Monday, March 30, 2009

Not Super Power but Super Trouble

China has often been proclaimed as the next superpower by many commentators. This is an ill-informed judgment. A proper pattern recognition would reveal that it is in line for vary bad days ahead. A brief look at China's history is in order. Throughout its history, China has always been infatuated with being solidly unified as one nation. Its writing system reflects such preoccupation. The Chinese have many dialects, each unintelligible to one another, yet these dialects share the same written characters.

However, beneath the seeming tranquility lies stresses that creep up over time. Like the geological earthquake that needs to take place in order to release the stress deep inside the earth, China must every now and then suffer upheavals to dissipate the stress build-up. China's past upheavals occurred in timely intervals of 50 years. Any delaying of the upheaval will ensure that the next will be cataclysmic.

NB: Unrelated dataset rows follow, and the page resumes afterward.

Estimates, from a fitted model

# ML-estimated C_44 [GPa]; ML-estimated thermal conductivity λ [W m⁻¹ K⁻¹]; ML-estimated Debye temperature [K]; ML-estimated ΔH_f [eV/atom]; ML-estimated highest optical mode frequency [cm⁻¹]
VB$_{2}$C$_{2}$, 180, 47.6, 1100, -0.36, 1093
Au$_{3}$Ru$_{10}$Mo, 120, 27.1, 380, 0.08, 253
Zn$_{0.16}$Pt$_{0.84}$, 90, 41.9, 260, -0.19, 204
Nd3Se4, 33, 2.25, 230, -2.2, 195
CuI$_{2}$ (copper(II) iodide), 9, 1.48, 130, -0.23, 184
Zr$_{0.99}$Mg$_{0.01}$, 34, 19.9, 280, -0.06, 167
CdRb$_{2}$H$_{10}$B$_{2}$, 5.9, 1.22, 230, -0.25, 2374
Ga$_{6}$MnPr$_{4}$Ge$_{6}$, 44, 8.1, 270, -0.61, 256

According to ML-r2SCAN+rVV10, cubic Ca3BiN(110) deposited on β-BaCu4S3(010) has a shortest distance across of 2.49 Å.
At the ML-r2SCAN meta-GGA level, rhombohedral Mg2CoPd3 [R-3m] shows a bulk over shear modulus of 2.56.
At the ML-r2SCAN+rVV10 level, monoclinic Rb3Ag2GaS4 [P21/c] shows a highest longitudinal phonon frequency at gamma of 359 cm-1.
At the ML-r2SCAN+rVV10 level, cubic YSe(100) deposited on B1 ThSe(100) shows a shortest distance across of 2.89 Å.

1. Ba₃MnRu₂O₉ [P6₃/mmc, No. 194]: ML-r2SCAN+U and PBEsol+U electronic part of the relative permittivity (ε_el) 9
2. Mg₇NiO₈ [P4/mmm, No. 123]: ML-DFT (r2SCAN) r2SCAN electronic dielectric constant 3.4
3. SrSbF₇ [P2₁/m, No. 11]: ML-DFT (r2SCAN) electronic part of the relative permittivity (ε_el) 2.2
4. K₂BaBe₂H₈ [P1, No. 1]: ML-DFT (r2SCAN) electronic part of the relative permittivity (ε_el) 2.9
5. BaSO₃ [P2₁/m, No. 11]: ML-hybrid DFT (HSE06) electronic part of the relative permittivity (ε_el) 2.9
6. Li₂Ni₂₃O₂₄ [R3̄m, No. 166]: ML-hybrid DFT (HSE06) electronic part of the relative permittivity (ε_el) 4.9
7. Bi4Sn3O12 [P-1]: ML-DFT (r2SCAN) r2SCAN electronic dielectric constant 5.2
8. Sr₃Sn₂O₇ [I4/mmm, No. 139]: ML-r2SCANh electronic part of the relative permittivity (ε_el) 3.6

China also was never interested in what the outside world had to offer. It built the Great Wall to keep the barbarians out. Instead it was the outside world that tried to nuzzle its way into China. The Qianlong Emperor of the Qing Dynasty summed up this attitude perfectly in his writing to King George III after receiving Britain's mission in 1793 "Our ways have no resemblance to yours. As your ambassador can see for himself, we possess all things. I see no value on objects strange or ingenious, and we have no use for your country's manufactures". His grandfather, the Kangxi Emperor whose reign of 61 years is the longest in Chinese history, issued a prescient warning in 1717 regarding the British presence in Canton, "There is cause for apprehension lest in centuries or millennia to come China may be endangered by collision with the nations of the West."

Mao Zedong was one leader who perfectly understood China's peculiarities because he was an avid reader of history. He initiated the Great Leap Forward in 1958 and the Cultural Revolution in 1966 to release the tension within the system. Millions died. However both were controlled releases. He could end what he started. Mao was cruel but he achieved his objective, which was to ensure China remained united as a nation. The alternative could have been much worse; possibly a prolonged anarchy had the state fractured.

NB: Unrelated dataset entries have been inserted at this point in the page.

| compound | symmetry | case | functional | remark | result |
|---|---|---|---|---|---|
| BeTe (001) with a CuTe overlayer | - | - | ML-r2SCAN with HSE06 band edges | this method failed a lab check | n-type SBH 2.14 eV |
| Zn3Al14O24 | Cm | - | ML-DFT (r2SCAN) | - | hole effective mass 5.6 m_0 |
| orthorhombic lanthanum scandium aluminum nitride (LaSc2AlN4) | Cmcm | (151) face | ML-r2SCAN+rVV10 | - | ionisation energy 3.63 eV |
| cubic AlSb (110) on top of Fe2MgGeSe4 (110) (I-42m) | - | - | ML-r2SCAN+rVV10 with HSE06 band edges | - | valence band offset (AlSb relative to Fe2MgGeSe4) 0.52 eV |
| orthorhombic strontium tin oxide (SrSnO3) | Pnma | gadolinium atom occupying a tin lattice site, in the growth limit that most favours this defect | ML-r2SCAN with HSE06 band edges | further charges may be stable | formation energy for EF in the middle of the band gap 1.18 eV |
| CdSe (000-1) with a LaZn overlayer | - | - | ML-DFT (r2SCAN) | - | interface energy per unit area -2.25 J m⁻² |
| monoclinic potassium cerium chloride (K2CeCl6) | P2_1/c | - | ML-hybrid DFT (HSE06) | - | estimated bandgap energy 3.17 eV |
| R-3m KErTe2(0001) on Cmcm CaPtO3(110) | - | - | ML-r2SCAN+rVV10 with HSE06 band edges | 4f levels left out | valence band offset (KErTe2 relative to CaPtO3) 0.93 eV |
| GaAs (001) with a CuAl overlayer | - | - | ML-r2SCAN with HSE06 band edges | this method failed a lab check | n-type SBH 0.57 eV |
| cubic Fe | Im-3m | dilute Pd solute | ML-DFT (r2SCAN) | - | heat of solution with respect to the pure elemental solute 0.53 eV |
| orthorhombic Cr2GeTeO8 | Cmmm | - | ML-hybrid DFT (HSE06) | - | estimated bandgap energy 3.05 eV |
| Sm11Au4Cu9 | Cmmm | Cu and Au on each other's sites, charge: 0 | ML-DFT (r2SCAN) | - | formation energy of a pair of neighbouring anti-site defects 0.18 eV |
| a-Ta-B (23 at.% B, balance Ta) | - | - | ML-DFT (r2SCAN) | a learned potential made the glass | gravimetric density 15.13 g/cm³ |
| trigonal CaHg3Sb4P12 | P3m1 | - | ML-r2SCAN+rVV10 | - | G-modulus 19.9 GPa |
| orthorhombic InGaAsP | Pmm2 | temp. 300 K | ML-r2SCAN+rVV10 | - | κL (isotopically pure) 26.4 W/m-K |
| tetragonal Bi2MgO6 (101) on top of trigonal SrZn2As2 (0001) | - | - | ML-r2SCAN+rVV10 with HSE06 band edges | - | valence band offset (Bi2MgO6 relative to SrZn2As2) -1.78 eV |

Deng Xiaoping who succeeded Mao in 1978 embraced free market and opened up to the world. It was a foolhardy decision. Now China has no control over its future. The prosperity that Deng wrought buys respite only as long as it lasts. He had a mild foretaste in 1989 with the Tienanmen Square protests which was triggered by a price inflation. But inflation can be easily tamed compared to the catastrophic oncoming deflation which has practically no remedy.

Capitalism is like riding a bike or spinning a top. Growth that it engenders cannot be allowed to falter. China is now moving fast. Unfortunately it is not on a bike but a runaway juggernaut with failed brakes. The coming crash that we are about to behold wouldn't be an interesting sight indeed.